Within this, Pat Collins holds shots static once Eoghan sets up his microphone in a given location, the image flattening (again, playing with our sense of scale and perspective) as we hear what the microphone is recording, and the sound - birds, insects, water, and the ever-present wind - gives the image new dimensions. This increasingly puts us in Eoghan's place as we learn to attune ourselves to the surroundings in a different way.
The film suggests that silence exists in the interstices, between sounds or "before the first note of a song" as one character phrases it, but the construction of the soundscape that Eoghan travels through also contains the suggestion that there is no silence to be found. "Too much silence'll drive a fella mad," asserts the first person he encounters when he arrives back in Ireland - but Eoghan finds people for whom silence is preferable to the outside world, and perhaps what he's pursuing isn't silence so much as 'quiet'. More than one of characters he meets on his journey posits that sound is always present in some form and that 'silence' is down to individual perception.
Silence also accumulates a sense of loss as Eoghan collects the stories of the locations he visits - stories of migration, abandonment, of seeking a better life elsewhere. As he moves northwards, the locations become ever more sparsely populated and the presence of something lost grows stronger.

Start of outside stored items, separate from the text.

Computed values

When SnZn2SiO6 (space group R3) is calculated with rigid-ion Morse (force field), the elastic modulus C44 is 88.99 GPa, the Voigt-Reuss-Hill Poisson ratio ν_VRH is 0.308, the longitudinal sound velocity vl (polycrystalline) is 7.414 km s⁻¹, the polycrystalline shear wave velocity is 3.905 km s⁻¹ and the Debye temperature from elastic wave velocities is 606.2 K. When Hf2GeAs3 (space group P-4m2) is calculated with PET-MAD-S 1.6 (machine-learned potential), the elastic modulus C44 is 46.34 GPa, the Voigt-Reuss-Hill Poisson ratio ν_VRH is 0.249, the longitudinal sound velocity vl (polycrystalline) is 4.363 km s⁻¹, the polycrystalline shear wave velocity is 2.523 km s⁻¹ and the Debye temperature from elastic wave velocities is 313.8 K. We ran SevenNet-0 (machine-learned potential) on BaGeO3 (space group R-3m) (lattice fixed to that of BaSiO3) and found that its elastic modulus C44 is 65.51 GPa, its Voigt-Reuss-Hill Poisson ratio ν_VRH is 0.314, its longitudinal sound velocity vl (polycrystalline) is 6.314 km s⁻¹, its polycrystalline shear wave velocity is 3.287 km s⁻¹ and its Debye temperature from elastic wave velocities is 474.9 K. We ran SevenNet-0 (machine-learned potential) on TiLiTl2Cl6 (space group P-3m1) and found that its elastic modulus C44 is 2.36 GPa, its Voigt-Reuss-Hill Poisson ratio ν_VRH is 0.308, its longitudinal sound velocity vl (polycrystalline) is 2.040 km s⁻¹, its polycrystalline shear wave velocity is 1.075 km s⁻¹ and its Debye temperature from elastic wave velocities is 118.4 K. We ran MACE-MPA-0 (machine-learned potential) on AlPt6Cr (space group P4/mmm) and found that its elastic modulus C44 is 114.1 GPa, its Voigt-Reuss-Hill Poisson ratio ν_VRH is 0.328, its longitudinal sound velocity vl (polycrystalline) is 4.542 km s⁻¹, its polycrystalline shear wave velocity is 2.299 km s⁻¹ and its Debye temperature from elastic wave velocities is 310.4 K. When K5CsP2 (space group P3m1) is calculated with PET-OMAD-S (machine-learned potential), the elastic modulus C44 is 5.97 GPa, the Voigt-Reuss-Hill Poisson ratio ν_VRH is 0.297, the longitudinal sound velocity vl (polycrystalline) is 3.178 km s⁻¹, the polycrystalline shear wave velocity is 1.707 km s⁻¹ and the Debye temperature from elastic wave velocities is 172.3 K. We ran PET-OMat-S (machine-learned potential) on Ta2Si (space group I4/mmm) and found that its elastic modulus C44 is 73.33 GPa, its Voigt-Reuss-Hill Poisson ratio ν_VRH is 0.317, its longitudinal sound velocity vl (polycrystalline) is 4.784 km s⁻¹, its polycrystalline shear wave velocity is 2.477 km s⁻¹ and its Debye temperature from elastic wave velocities is 323.4 K. When YGaIn4N6 (space group P3) is calculated with SevenNet-l3i5+D3(BJ) (machine-learned potential), the elastic modulus C44 is 46.54 GPa, the Voigt-Reuss-Hill Poisson ratio ν_VRH is 0.342, the longitudinal sound velocity vl (polycrystalline) is 5.566 km s⁻¹, the polycrystalline shear wave velocity is 2.728 km s⁻¹ and the Debye temperature from elastic wave velocities is 367.6 K. We ran PET-OMAD-S (machine-learned potential) on TaNb4C5 (space group I4/m) and found that its elastic modulus C44 is 103.2 GPa, its Voigt-Reuss-Hill Poisson ratio ν_VRH is 0.285, its longitudinal sound velocity vl (polycrystalline) is 7.066 km s⁻¹, its polycrystalline shear wave velocity is 3.873 km s⁻¹ and its Debye temperature from elastic wave velocities is 577.9 K. We ran PET-OMat-S (machine-learned potential) on Mn3NbZn8 (space group P3m1) and found that its elastic modulus C44 is 44.94 GPa, its Voigt-Reuss-Hill Poisson ratio ν_VRH is 0.253, its longitudinal sound velocity vl (polycrystalline) is 4.651 km s⁻¹, its polycrystalline shear wave velocity is 2.675 km s⁻¹ and its Debye temperature from elastic wave velocities is 361.5 K. We ran SevenNet-l3i5 (machine-learned potential) on YAlCO (space group P63mc) and found that its elastic modulus C44 is 86.57 GPa, its Voigt-Reuss-Hill Poisson ratio ν_VRH is 0.257, its longitudinal sound velocity vl (polycrystalline) is 7.710 km s⁻¹, its polycrystalline shear wave velocity is 4.410 km s⁻¹ and its Debye temperature from elastic wave velocities is 613.3 K. When CdGeN2 (space group R-3m) is calculated with DFT-PBEsol, the elastic modulus C44 is -13.96 GPa.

[HSE06] TiW4 (space group #166): density of states within about 0.2 eV of the Fermi energy = 0.390 states/eV per atom, VRH shear modulus G = 109.6 GPa, Young's modulus E in the Hill approximation = 290.7 GPa, c11 = 418.3 GPa, c12 = 217.8 GPa, c13 = 213.1 GPa
[BEEF-vdW] TiNbCN (space group #123): density of states within about 0.2 eV of the Fermi energy = 0.400 states/eV per atom, average electron speed at the Fermi level = 6.870 10⁵ m/s
[r2SCAN] In2PSb (space group R3m): density of states within about 0.2 eV of the Fermi energy = 0.032 states/eV per atom
[r2SCAN] TiV2WN4 (space group P3m1): density of states within about 0.2 eV of the Fermi energy = 0.291 states/eV per atom
[WC] CaScSeS (space group #160): density of states within about 0.2 eV of the Fermi energy = 0.457 states/eV per atom, average electron speed at the Fermi level = 4.693 10⁵ m/s
[HSE06] MoPd2Au2 (space group #164): density of states within about 0.2 eV of the Fermi energy = 0.604 states/eV per atom
[optB88-vdW] HfTiMoPt (space group #99): density of states within about 0.2 eV of the Fermi energy = 0.695 states/eV per atom, average electron speed at the Fermi level = 3.507 10⁵ m/s
[HSE06] TiRhP (space group #189): density of states within about 0.2 eV of the Fermi energy = 0.318 states/eV per atom
[r2SCAN] A15 Nb3Sn (space group Pm-3n), +1.6% uniaxial strain along [001]: density of states within about 0.2 eV of the Fermi energy = 1.208 states/eV per atom, strain-induced change in total energy = -0.694 meV/atom, longitudinal stress in uniaxial tension (+) or compression (−) = 1.359 GPa
[r2SCAN] InGa2 (space group I4/mmm), on the lattice of InSn2 (remark: doubtful): density of states within about 0.2 eV of the Fermi energy = 0.551 states/eV per atom, average electron speed at the Fermi level = 8.813 10⁵ m/s
[r²SCAN+SOC] CrRh3 (space group #194): density of states within about 0.2 eV of the Fermi energy = 1.085 states/eV per atom, highest spin magnetic moment among all atomic sites = 2.840 μ_B, maximum absolute site-resolved orbital moment m_orb = 0.035 μ_B
[r2SCAN] Ti3Co (space group #71): density of states within about 0.2 eV of the Fermi energy = 1.086 states/eV per atom, average electron speed at the Fermi level = 2.547 10⁵ m/s
[r²SCAN+SOC] YAu4Ag2 (space group #139): density of states within about 0.2 eV of the Fermi energy = 0.495 states/eV per atom
[r²SCAN+rVV10] ScNbFe4 (space group #216): density of states within about 0.2 eV of the Fermi energy = 0.649 states/eV per atom, spin polarization P close to the Fermi level = 11.97 %, highest spin magnetic moment among all atomic sites = 2.443 μ_B
[WC] VPt5 (space group #123): density of states within about 0.2 eV of the Fermi energy = 1.193 states/eV per atom
[rVV10] Cu3Ge (space group #221): density of states within about 0.2 eV of the Fermi energy = 0.323 states/eV per atom, average electron speed at the Fermi level = 9.691 10⁵ m/s
[PBEsol] YAu2Si2 (space group #139), [110], [001] shear strain component = +6.75%: density of states within about 0.2 eV of the Fermi energy = 0.241 states/eV per atom, strain-induced change in total energy = 16.81 meV/atom, τ = 4.393 GPa
[r²SCAN+D4+SOC] Au5Cu (space group #123): density of states within about 0.2 eV of the Fermi energy = 0.262 states/eV per atom
[WC] IrO2 (space group P42/mnm), -1% uniaxial strain along [100]: density of states within about 0.2 eV of the Fermi energy = 0.483 states/eV per atom
[HSE06] Mg2YAg3 (space group P4/mmm), on the lattice of Mg2YPd3: density of states within about 0.2 eV of the Fermi energy = 0.365 states/eV per atom
[PBEsol] Mn2CoZn (space group #99), -1.5% (100) biaxial strain (remark: doubtful): density of states within about 0.2 eV of the Fermi energy = 0.951 states/eV per atom, average electron speed at the Fermi level = 1.425 10⁵ m/s, spin polarization P close to the Fermi level = 64.36 %, highest spin magnetic moment among all atomic sites = 2.200 μ_B, strain-induced change in total energy = 2.901 meV/atom, mean in-plane stress (negative in compression) = -2.505 GPa
[revTPSS] WRu2Cu (space group #225): density of states within about 0.2 eV of the Fermi energy = 1.083 states/eV per atom, average electron speed at the Fermi level = 3.083 10⁵ m/s
[HISS] Ti2NbMoN2 (space group #44): density of states within about 0.2 eV of the Fermi energy = 0.342 states/eV per atom
[vdW-DF-cx] Pd2Cu2InSn (space group #107), -0.8% (110) biaxial strain: density of states within about 0.2 eV of the Fermi energy = 0.414 states/eV per atom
{"compound": "the reaction Al(C2H5)(EtCp)* → Al(C2H5)* + (EtCp)* on Al/Co-terminated CoAl(110)", "method": "harmonic transition-state theory on optB88-vdW//rev-vdW-DF2", "remark": "the same calculation in rev-vdW-DF2 missed its lab check on barriers; the saddle has no imaginary mode on a rigid slab", "log10 of the reverse rate coefficient in s⁻¹ per surface site at 300 °C, for unit coverages of the reacting species": 7.5}
{"compound": "the reaction SiHOC(CH3)(CHC(CH3)(O))* → acac* + SiH* on Rh(211)", "system": "acac: acetylacetonate", "method": "harmonic transition-state theory on optB88-vdW//rev-vdW-DF2", "remark": "the same calculation in rev-vdW-DF2 missed its lab check on barriers", "log10 of the reverse rate coefficient in s⁻¹ per surface site at 300 °C, for unit coverages of the reacting species": 6.9}
{"compound": "the reaction SiH2I2* → SiH2I* + I* on Si-terminated C54-TiSi2(111)", "method": "harmonic transition-state theory on r²SCAN+rVV10//rev-vdW-DF2", "remark": "the same calculation in rev-vdW-DF2 missed its lab check on barriers; it probably has a faster way to split", "log10 of the reverse rate coefficient in s⁻¹ per surface site at 300 °C, for unit coverages of the reacting species": 0.9, "base-10 logarithm of the reactive sticking coefficient at 300 °C": -3.6}
{"compound": "SiI₂N(C(CH₃)(NCH(CH₃)₂))(CH(CH₃)₂)* → iPr-amd* + SiI₂* on the Ni-terminated δ-Ni₂Si(100) surface (axes b < a < c)", "system": "iPr-amd: N,N'-diisopropylacetamidinate", "method": "harmonic transition-state theory on RPBE//rev-vdW-DF2", "remark": "a bond is so stretched that an adsorbate may be little more than its pieces", "log10 of the reverse rate coefficient in s⁻¹ per surface site at 300 °C, for unit coverages of the reacting species": 2.0}
{"compound": "reaction O2* → 2 O* on Al-terminated RuAl(100) precovered with 16.7 O per nm²", "system": "1.07 nm² cell", "method": "harmonic transition-state theory on rev-vdW-DF2", "remark": "this method missed its lab check on clean surfaces' barriers; the surface itself rearranges; the layer rearranges into a lower form than its reference; the layer has a lower arrangement that the search missed; the barrier may be too high, as the path starts above the reactants' lowest state; counts from the reactant's rearranged layer; the top may be too high, as its layer is in a higher form than the reactant's; no saddle was found on the path", "log10 of the reverse rate coefficient in s⁻¹ per surface site at 300 °C, for unit coverages of the reacting species": -59.0}
{"compound": "surface reaction CNH₂* → CNH* + H* on the Si-terminated PtSi(011) surface (axes b < a < c)", "method": "harmonic transition-state theory on rev-vdW-DF2", "remark": "this method missed its lab check on barriers", "log10 of the reverse rate coefficient in s⁻¹ per surface site at 300 °C, for unit coverages of the reacting species": 4.1}
{"compound": "reaction Si2* → 2 Si* on Ni/Si-terminated NiSi(111)", "method": "harmonic transition-state theory on RPBE//rev-vdW-DF2", "remark": "the barrier may be far too high, as the path may not begin at the reactant's lowest pose", "log10 of the reverse rate coefficient in s⁻¹ per surface site at 300 °C, for unit coverages of the reacting species": 2.4}
{"compound": "Langmuir–Hinshelwood step Ti(C₂H₅)Br₃* + H* → TiBr₃* + C₂H₆* on the Al-terminated (110) face of γ-TiAl", "method": "harmonic transition-state theory on RPBE//rev-vdW-DF2", "remark": "may include the slab's own magnetism; a much lower path may exist", "log10 of the reverse rate coefficient in s⁻¹ per surface site at 300 °C, for unit coverages of the reacting species": -2.5}
{"compound": "dissociation of adsorbed AlH(N(CH₃)₃) into adsorbed AlH and adsorbed N(CH₃)₃ on Pt(111)", "method": "harmonic transition-state theory on r²SCAN+rVV10//rev-vdW-DF2", "remark": "the same calculation in rev-vdW-DF2 missed its lab check on barriers", "log10 of the reverse rate coefficient in s⁻¹ per surface site at 300 °C, for unit coverages of the reacting species": 4.6}
{"compound": "SiCl₂(CH₃)₂(ads) → SiCl₂CH₃(ads) + CH₃(ads) on Ir(111)", "method": "harmonic transition-state theory on RPBE//rev-vdW-DF2", "remark": "a lower path, on which other bonds change too, may exist; further bonds break past the saddle", "log10 of the reverse rate coefficient in s⁻¹ per surface site at 300 °C, for unit coverages of the reacting species": -7.5, "base-10 logarithm of the reactive sticking coefficient at 300 °C": -22.1}
{"compound": "BH₃(ads) → BH₂(ads) + H(ads) on Mo(110) at an O precoverage of 8.0 nm⁻²", "system": "1.12 nm² cell", "method": "harmonic transition-state theory on rev-vdW-DF2", "remark": "this method missed its lab check on clean surfaces' barriers", "log10 of the reverse rate coefficient in s⁻¹ per surface site at 300 °C, for unit coverages of the reacting species": 9.0}
{"compound": "surface reaction SiCl₃CH₂CHCH₂* → SiCl₂CH₂CHCH₂* + Cl* on the Si-terminated MnP-type RhSi(011) surface (axes b < a < c)", "method": "harmonic transition-state theory on RPBE//rev-vdW-DF2", "log10 of the reverse rate coefficient in s⁻¹ per surface site at 300 °C, for unit coverages of the reacting species": -4.4, "base-10 logarithm of the reactive sticking coefficient at 300 °C": -17.5}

By the time he reaches Tory island, where he grew up, and enters the abandoned family home, the aural layer of the film is at its most evocative and overwhelming as Collins creates sound bridges between the present and the remembered past - for example, the memory of a parent's footsteps on the stairs blends with the sound of Eoghan walking up the same stairs in the present. Several times earlier in the film we have seen Eoghan play with sound by opening and closing windows. As the past aurally spills into the present, we see that some of the windowpanes in this house are broken - there is no holding back or controlling the sound here, and no distancing mechanism left for the sound recordist who is without his headphones. He finds his roots and loses them again simultaneously.